Facile synthesis and characterization of folic acid-modified silica nanoparticles and its exploration for adsorptive removal of aluminum(III) from aqueous media

Abstract

In the current study, folic acid-modified silica nanoparticles (FA-SNPs) were fabricated and used for the removal of Al(III) from aqueous media via solid-phase extraction (SPE) procedure before its spectrometric determination using flame atomic absorption spectrometry (FAAS). The prepared adsorbent was characterized by elemental analysis, infrared spectroscopy (FTIR), scanning electron microscopy (SEM), transmission electron microscopy (TEM), X-ray powder diffraction (XRD), Brunauer-Emmett-Teller (BET) surface area measurement, and pH at a point of zero charge (pHpzc).

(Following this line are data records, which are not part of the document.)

Q: What does ML-r2SCAN+rVV10 give for Cs2I6Tc (P63/mmc, hexagonal)?
A: The m_e* is 2.60 m₀.

Q: What does ML-r2SCAN+rVV10 with HSE06 band edges give for cubic BaSnO3(110) covered by cubic ScPtSb(110), coincidence cell 3?
A: The valence band step from BaSnO3 to ScPtSb is 3.35 eV.

Task: estimate the ML model of a learned potential result for a-Si0.39Ta0.38Al0.17Y0.06O1.458N0.411.
Answer: mass density 4.90 g/cm3

Task: estimate the ML-r2SCAN+rVV10 with HSE06 band edges result for As_{Sb} in AsBa3Sb (P63/mmc, hexagonal) (in the growth regime where the defect forms most readily) (remark: further charges may be stable).
Answer: defect formation energy at mid-gap 0.17 eV

Task: estimate the ML-r2SCAN+rVV10 result for As2Cr4Cs2F22O (Pc, monoclinic).
Answer: m_e* 19.4 m₀

Task: estimate the ML-HSE06 result for CaW2O5 (P42/nbc).
Answer: estimated E_gap 0.00 eV

Q: What does ML-r2SCAN+rVV10 with HSE06 band edges give for cubic Si(100) covered by rhombohedral RbYS2(11-20), coincidence cell 2?
A: The valence band step from Si to RbYS2 is -2.06 eV.

Task: estimate the ML-r2SCAN+rVV10 result for R3m KBrO3(11-20) on P42/mnm SnO2(101) (remark: this method failed a lab check).
Answer: work of interfacial separation 0.88 J m⁻²

Q: What does ML-r2SCAN give for Si3V2Zn (C2, monoclinic)?
A: The enthalpy of formation is -0.31 eV per atom.

Q: What does ML-HSEsol give for Mg4TeSe3 (R3m) (remark: without LO-TO splitting)?
A: The top zone-centre optical mode is 326 cm⁻¹.

Task: estimate the ML-r2SCAN result for amorphous 62.3ZrO2–24Ta2O5–5.8Y2O3–7.8SiO2 (mol%) (remark: a learned potential made the glass).
Answer: static relative permittivity ε_r 19.9

Q: What does ML-r2SCAN with HSE06 band edges give for the Pd3B/InAlP2(001) interface (remark: this method failed a lab check)?
A: The n-type Schottky barrier height is 1.21 eV.

Q: What does ML-HSE06 give for BaNiO2 (P2/m)?
A: The enthalpy of formation is -1.86 eV per atom.

Q: What does ML-r2SCAN+U give for the (100) surface of Br6Cs2LiV (C2/m, monoclinic) (from the bulk band edges)?
A: The ionization potential (IP) is 5.97 eV.

Q: What does ML-r2SCAN give for the (010) surface of AuCu2 (Cmcm, orthorhombic)?
A: The surface energy σ is 1.18 J m⁻².

Task: estimate the ML-HSE06+D3 result for Bi3Ge6S4SbSe8 (R-3m, rhombohedral).
Answer: estimated E_gap 0.54 eV

Task: estimate the ML-r2SCAN+rVV10 with HSE06 band edges result for cubic Si(111) contacted by hexagonal Nb2AlC(0001) (remark: this method failed a lab check).
Answer: n-type Schottky barrier height 0.37 eV

Q: What does ML-r2SCAN+rVV10 give for the TaN-terminated TaN(11−21) (ε-TaN type)–Pb(001) interface (remark: this method failed a lab check)?
A: The work of separation (WoS) is 1.44 J m⁻².

Q: What does ML-r2SCAN with HSE06 band edges give for v_{N} in Ba2FN (Fd-3m, cubic) (in the growth regime where the defect forms most readily) (remark: further charges may be stable)?
A: The defect formation energy at mid-gap is -0.10 eV.

Task: estimate the ML-HSE06 with spin-orbit coupling result for KNbS4Tl2 (Fddd, orthorhombic).
Answer: estimated E_gap 2.77 eV

Task: estimate the ML-r2SCAN result for the (110) surface of Al2MgO4 (Pna21, orthorhombic).
Answer: ionization potential (IP) 6.11 eV

Q: What does ML-r2SCAN+rVV10 give for the cubic KCl(100)/rhombohedral Ba3W2O9(01-12) interface (remark: this method failed a lab check)?
A: The work of interfacial separation is 0.37 J m⁻².

Task: estimate the ML-r2SCAN result for Fe2Pd2Pt (I4/mmm, tetragonal).
Answer: plasma frequency ω_p 6.22 eV

Task: estimate the ML-r2SCAN+rVV10 result for a-Ge37Ga26Te24Se13 (remark: a learned potential made the glass).
Answer: mass density 5.25 g/cm3

Task: estimate the ML-r2SCAN+rVV10 result for Li3GaP2 (Cmce) (at 300 K).
Answer: lattice contribution to thermal conductivity in the isotopically pure limit 3.3 W m⁻¹ K⁻¹

Q: What does ML-r2SCAN+rVV10 give for the (2-1-16) surface of Rh2S6SiZn (P-31c, trigonal)?
A: The ionization potential (IP) is 5.68 eV.

Q: What does ML-r2SCAN+rVV10 give for Bi4In5MgSn10 (Pm, monoclinic)?
A: The G-modulus is 12.6 GPa.

Task: estimate the ML-r2SCAN+U result for Br6In2U (Fm-3m, cubic) (remark: without LO-TO splitting).
Answer: top zone-centre optical mode 196 cm⁻¹

Task: estimate the ML-r2SCAN with HSE06 band edges result for Ge_{P} in ordered In0.75Al0.25P (P-43m, cubic) (in the growth regime where the defect forms most readily) (remark: further charges may be stable).
Answer: defect formation energy at mid-gap 0.75 eV

Task: estimate the ML-r2SCAN+rVV10 result for 2L-TaSe2 (remark: this method failed a lab check).
Answer: interlayer separation energy 0.359 J m⁻²

Task: estimate the ML-r2SCAN+rVV10 with HSE06 band edges result for the Hf-terminated orthorhombic perovskite-type SrHfO3(010)–La(111) interface.
Answer: n-type Schottky barrier height 1.09 eV

Task: estimate the ML-HSE06 result for InO6PrTe (P-31c, trigonal) (remark: 4f levels left out).
Answer: estimated E_gap 4.69 eV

Thermogravimetric analysis (TGA) was used to prove the thermal stability of the prepared adsorbent. The influence of several parameters including initial pH, amount of adsorbent, time of contact, initial adsorbate concentration, and the effect of foreign ions was studied. The outcomes presented that optimum adsorption of Al(III) was achieved at pH 3.5, contact time of 30 min, adsorbent dosage of 25 mg, and 25 °C. The experimental data agreed well with the pseudo-2nd order model and was fitted by the Langmuir model with adsorption capacity equal to 17.52 ± 0.122 mg/g. Thermodynamic analysis revealed that the adsorption of Al(III) was spontaneous and exothermic. The procedure was successfully applied for the recovery of Al(III) spiked to some real water samples. The regeneration study using HNO3 indicated the excellent regenerative power of the prepared adsorbent. Moreover, pH-metric titration was used to prove the complexation between Al(III) and the surface of the prepared adsorbent. The obtained results showed that FA-SNPs is an effective, eco-friendly, and low-cost adsorbent that can be used for the removal of Al(III) from aqueous solution.